March 25, 2020
Data integration is the process by which information is collected from multiple sources, combined and reconciled in a centralized location, and then used to provide direction and make strategic business decisions. The prospect of integrating data directly into and between internal and external systems and processes can be both exciting and daunting for many companies.
In NewVantage Partners’ 2019 “Big Data and AI Executive Survey,” nearly 72% of the companies surveyed had yet to forge a data culture, and 69% reported they hadn’t yet created a data-driven organization. This study indicates that most U.S. organizations run traditional reports and input data manually rather than incorporate technology into their processes, even though they have a desire to utilize the best technological capabilities available.
So why are so many American businesses not making a bigger push to integrate data as a key part of their operations? The simple answer is that it may seem more difficult to change than to remain the same.
Many businesses accept the status quo. There is no risk when people do the same thing they’ve always done, and many organizations fear that a change in process could lead to financial loss, increased risk, and a slowdown in productivity.
While the fear of change within organizations is real, the larger danger is in taking no action. Consumers—especially consumers of business data—have made it clear that they want their products and services delivered immediately. Rather than wait for someone on the back end to analyze their data and respond a day later, these people have come to expect real-time results.
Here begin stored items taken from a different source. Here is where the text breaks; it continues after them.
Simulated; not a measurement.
{"material": "amorphous Nb₀.₈Hf₀.₂O₂.₀₆N₀.₂₃ on GaN", "family": "amorphous insulators on GaN and silicon carbide", "design": {"channel": "GaN", "host": "Nb", "guest": "Hf", "share": 0.2, "nitrogen": 0.1}, "what": "one periodic stack of amorphous Nb₀.₈Hf₀.₂O₂.₀₆N₀.₂₃ and GaN(0001), with two interfaces", "formula": "Ga120Hf6Nb24H18N128O69", "method": "Quenched from the melt with the learned potential PET-MAD, and partly relaxed in r²SCAN with the channel's inner planes held. The barriers use this stack's line-up, HSE06 edges for the channel, and dielectric-dependent PBE0 edges for the vibrating glass. The channel is two mirrored halves, whose backs are capped with hydrogen and face each other across a gap.", "check_against_measurements": {"summary": "Barriers for holes were compared with 18 photoemission values from three groups, mostly of simple oxides on GaN. A change of insulator within one group's values was 0.63 eV off, against 1.03 eV for predicting no change, but among the metal oxides alone it was hardly better than predicting no change. Barriers for electrons failed the same check (1.6 eV off, no better than no change), and oxynitrides, the interface's own dipole and the other properties are unchecked.", "properties": {"barrier for holes": {"bar": "missed, with an error in a change of 0.63 eV, where 0.5 was allowed and predicting no change gives 1.03", "least_change_taken_as_resolved": "0.65 eV"}}, "failed": {"barrier for electrons": "an error in a change of 1.63 eV, against a bar of 0.50 and 1.60 for predicting no change"}}, "known_limit": "Against 12 measured cases on GaN and SiC, ten of this method's conduction edges were within about 0.8 eV, as often high as low. MgO's was about 3 eV too low, and that of an oxide of Al and Ti 1.5 eV too high. So a change in the barrier for electrons between insulators was no better than predicting none.", "caveats": ["By our own rule, a cell is partly crystallised if its cations' strongest Bragg peak is over half a perfect crystal's. Glassy ones have 0.15 to 0.4 of it, and some lie between.", "The hybrid's gaps of these glasses can miss those of real films by about 2 eV either way. Silica's is 9.9 eV against a measured 8.9 (Afanas'ev and Stesmans, 2000), and MgO's barriers on GaN are 2.3 eV for holes and 0.1 for electrons, against a measured 1.2 and 2.8 (Supardan and colleagues, 2019)."], "quench_ps": 13.8, "partly_crystallised": false, "strongest_bragg_peak_of_the_cations": 0.299, "barriers_ev": {"electrons": 0.349, "holes": 0.782}, "r2scan_gap_at_one_k_point_ev": 2.328, "largest_force_left_ev_angstrom": 0.636, "structure_from_learned_potential": {"lattice_angstrom": [[9.567, 5.524, 0.0], [-9.567, 5.524, 0.0], [0.0, 0.0, 46.25]], "sites_fractional": [["Ga", 0.0042, 0.5076, 0.6067], ["Ga", 0.1739, 0.8359, 0.6065], ["Ga", 0.0004, 0.997, 0.605], ["Ga", 0.1624, 0.329, 0.6088], ["Ga", 0.3369, 0.6689, 0.6048], ["Ga", 0.3302, 0.167, 0.6059], ["Ga", 0.4981, 0.502, 0.6076], ["Ga", 0.6646, 0.8329, 0.608], ["Ga", 0.5042, 0.0085, 0.6055], ["Ga", 0.6736, 0.3395, 0.6057], ["Ga", 0.8335, 0.6672, 0.6051], ["Ga", 0.8315, 0.1686, 0.6064], ["N", 0.1711, 0.6699, 0.592], ["N", 0.3352, 0.0036, 0.592], ["N", 0.1648, 0.1665, 0.5921], ["N", 0.3293, 0.4959, 0.5933], ["N", 0.5034, 0.8396, 0.5929], ["N", 0.5008, 0.3354, 0.5945], ["N", 0.665, 0.6663, 0.5928], ["N", 0.8324, 0.0001, 0.5935], ["N", 0.6689, 0.1719, 0.5912], ["N", 0.8383, 0.5048, 0.5916], ["N", 0.0045, 0.8316, 0.5925], ["N", 0.0003, 0.3372, 0.5941], ["Ga", 0.1669, 0.6671, 0.5502], ["Ga", 0.3334, 0.0003, 0.5502], ["Ga", 0.1665, 0.1671, 0.5503], ["Ga", 0.3323, 0.4985, 0.5509], ["Ga", 0.5011, 0.8346, 0.5506], ["Ga", 0.5002, 0.3338, 0.5511], ["Ga", 0.6661, 0.6665, 0.5506], ["Ga", 0.8326, 0.9998, 0.5509], ["Ga", 0.667, 0.1674, 0.5499], ["Ga", 0.8343, 0.5006, 0.55], ["Ga", 0.001, 0.8329, 0.5503], ["Ga", 0.0005, 0.3341, 0.5513], ["N", 0.0, 0.5, 0.5367], ["N", 0.1667, 0.8333, 0.5367], ["N", 0.0, 0.0, 0.5367], ["N", 0.1667, 0.3333, 0.5367], ["N", 0.3333, 0.6667, 0.5367], ["N", 0.3333, 0.1667, 0.5367], ["N", 0.5, 0.5, 0.5367], ["N", 0.6667, 0.8333, 0.5367], ["N", 0.5, 0.0, 0.5367], ["N", 0.6667, 0.3333, 0.5367], ["N", 0.8333, 0.6667, 0.5367], ["N", 0.8333, 0.1667, 0.5367], ["Ga", 0.0, 0.5, 0.4943], ["Ga", 0.1667, 0.8333, 0.4943], ["Ga", 0.0, 0.0, 0.4943], ["Ga", 0.1667, 0.3333, 0.4943], ["Ga", 0.3333, 0.6667, 0.4943], ["Ga", 0.3333, 0.1667, 0.4943], ["Ga", 0.5, 0.5, 0.4943], ["Ga", 0.6667, 0.8333, 0.4943], ["Ga", 0.5, 0.0, 0.4943], ["Ga", 0.6667, 0.3333, 0.4943], ["Ga", 0.8333, 0.6667, 0.4943], ["Ga", 0.8333, 0.1667, 0.4943], ["N", 0.1667, 0.6667, 0.4805], ["N", 0.3333, 1.0, 0.4805], ["N", 0.1667, 0.1667, 0.4805], ["N", 0.3333, 0.5, 0.4805], ["N", 0.5, 0.8333, 0.4805], ["N", 0.5, 0.3333, 0.4805], ["N", 0.6667, 0.6667, 0.4805], ["N", 0.8333, 1.0, 0.4805], ["N", 0.6667, 0.1667, 0.4805], ["N", 0.8333, 0.5, 0.4805], ["N", 0.0, 0.8333, 0.4805], ["N", 1.0, 0.3333, 0.4805], ["Ga", 0.1667, 0.6667, 0.4382], ["Ga", 0.3333, 1.0, 0.4382], ["Ga", 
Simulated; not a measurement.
{"formula": "EuNiF5", "space_group": "C2/c", "property": "band gap", "method": {"name": "HSE06, without phonons or spin–orbit coupling", "program": "dft", "known_error": "In our tests on 44 magnetic insulators of 3d metals, HSE06 missed the measured gap, mostly an edge of absorption, by 0.7 eV on average, and was usually too wide."}, "notes": ["Whether the gap is direct is judged in the zone of the magnetic cell, which is twice as large as the crystal's primitive cell and folds its bands.", "Excitations within a partly filled d shell can absorb light far below this gap.", "HSE06 with spin–orbit coupling isn't set up here for magnets.", "Spin–orbit coupling, which is left out, splits a partly filled f shell, and may change this gap markedly.", "The remaining notes are on the crystal's structure and ground state.", "r²SCAN puts Eu's filled 4f levels too high, which narrows the gap of a compound of divalent Eu or closes it, and its volume can be 5% too small. It also binds trivalent Eu too weakly, by about 0.6 eV for each Eu atom beyond its usual error, in our test against measurement.", "r²SCAN+U can choose the wrong magnetic order, or give one to a crystal that really has none."], "caution": "The crystal's structure or ground state is in some doubt; see the notes after the results.", "values": {"band_gap_eV": 3.33, "gap_type": "direct", "least_direct_gap_eV": 3.33, "band_gap_with_spin_orbit_eV": null, "sizes_of_the_largest_moments_within_atomic_spheres_μB": {"Eu": 5.83, "Ni": 1.75}}, "structure": {"cell": {"a": 9.057, "b": 6.558, "c": 7.679, "beta": 114.91}, "sites": [["Eu", "4e", 0, 0.445, 0.25], ["Ni", "4a", 0, 0, 0], ["F", "4e", 0, 0.0884, 0.25], ["F", "8f", 0.0158, 0.3049, 0.9703], ["F", "8f", 0.2366, 0.0325, 0.6228]], "relaxed_in": "r²SCAN+U (U = 2.4 eV on Ni)", "starting_structure": "a guess, made by putting other elements into another crystal's structure, and relaxing or resizing it with learned potentials"}, "ground_state": {"method": "r²SCAN+U", "program": "dft", "energy_above_hull_meV_per_atom": 68, "band_gap_eV": 0.7, "magnetic_order": "antiferromagnetic"}, "notes_on_the_results": {"notes": ["The remaining notes are on the crystal's structure and ground state.", "Its Eu has a moment of about 6 μB, which marks it as trivalent, or nearly so. The real trivalent ion has no moment in its ground state, since its orbital moment, which is left out here, cancels its spin. r²SCAN+U also puts its one empty majority-spin 4f level at or just above the Fermi level, which closes any real gap or makes it far too narrow.", "In its magnetic order, a distortion strains the crystal by up to 0.6% and shifts atoms by up to 0.08 Å, which is averaged out in the structure that is given."]}, "run_times": {"this_property": ["HSE06 single point with band energies (28 atoms, 24 k-points, bands at 5 k-points, spin-polarised): 2.5 min on 16 vCPUs (Intel Xeon)."]}}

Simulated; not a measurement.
{"formula": "Lu6SeO12", "space_group": "R-3", "property": "Bader charges", "method": {"name": "r²SCAN, with Bader's analysis of the density", "program": "our DFT code", "known_error": "In our tests on over 100 crystals, our DFT code's and VASP's mean charges of an element differed by 0.01 e in the median, and by about 0.3 e at most, in perchlorates, where our DFT code's match a calculation with all the electrons."}, "notes": ["Sites are numbered by element in the order of the structure's list, and are given only where an element's atoms differ by 0.05 e or more.", "A Bader charge is not an oxidation state: in a salt it's usually smaller, and in an alloy it also counts how the atoms share the space.", "Our own script averages the atoms' charges, and gives any maximum of the density on a bond between two like atoms of a non-metal or metalloid to those atoms.", "The remaining notes are on the crystal's structure and ground state.", "The gap in r²SCAN is typically 20 to 30% too narrow, by our tests."], "structure": {"cell": {"a": 9.487, "c": 9.09}, "sites": [["Lu", "18f", 0.044, 0.2558, 0.644], ["Se", "3a", 0, 0, 0], ["O", "18f", 0.0327, 0.2249, 0.4017], ["O", "18f", 0.0429, 0.1801, 0.8908]], "relaxed_in": "r²SCAN", "starting_structure": "a guess, made by putting other elements into another crystal's structure, and relaxing or resizing it with learned potentials"}, "values": {"mean_charges_e": {"Lu": 2.21, "Se": 2.81, "O": -1.34}, "charges_of_unlike_sites_e": {"O1": -1.43, "O2": -1.25}, "mean_basin_volumes_Å3": {"Lu": 11.8, "Se": 6.8, "O": 13.2}}, "ground_state": {"method": "r²SCAN", "program": "our DFT code", "energy_above_hull_meV_per_atom": 0, "magnetic_order": "none"}, "run_times": {"this_property": ["Our DFT code, r²SCAN single point with Bader charges (19 atoms, 160 k-points): 78 s on 4 vCPUs (Intel Xeon)."]}}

That said, how can you, as an American business leader, get past any hesitation about data integration to achieve the goal of a seamless client journey or user experience as well as better internal processes? Start with these three steps:
Review all your processes—particularly manual ones. Take a step back and assess your process from the cradle to the grave. How long does it take? Can any of the steps be conducted more efficiently or more accurately? Assess where improvements can be made and whether data integration could be helpful.
Ask for outside opinions. Consult industry experts and have them look at any available options to improve your current processes and propose solutions. Speak to companies that offer integrated solutions to both manual and online processes. Many integrated data solutions speed up processing time and fix nearly any business problem.
Conduct a trial period. After you’ve narrowed down the scope of integrated solutions, try one or two of them. Most companies offer a trial period for you to assess whether the solution is beneficial to your organization, so you won’t have to commit 100%. Sync the integration, report on the results, and assess whether you should proceed with phasing the software into your organization. If one doesn’t work, try another. You’ll eventually find the solution that works best for your company and your needs.
Integrating data doesn’t have to be a daunting prospect. Instead, it should be viewed as a way to help bring your company to the next level. According to Gartner, data integration is often the key to streamlining processes and getting products and services to your clients efficiently.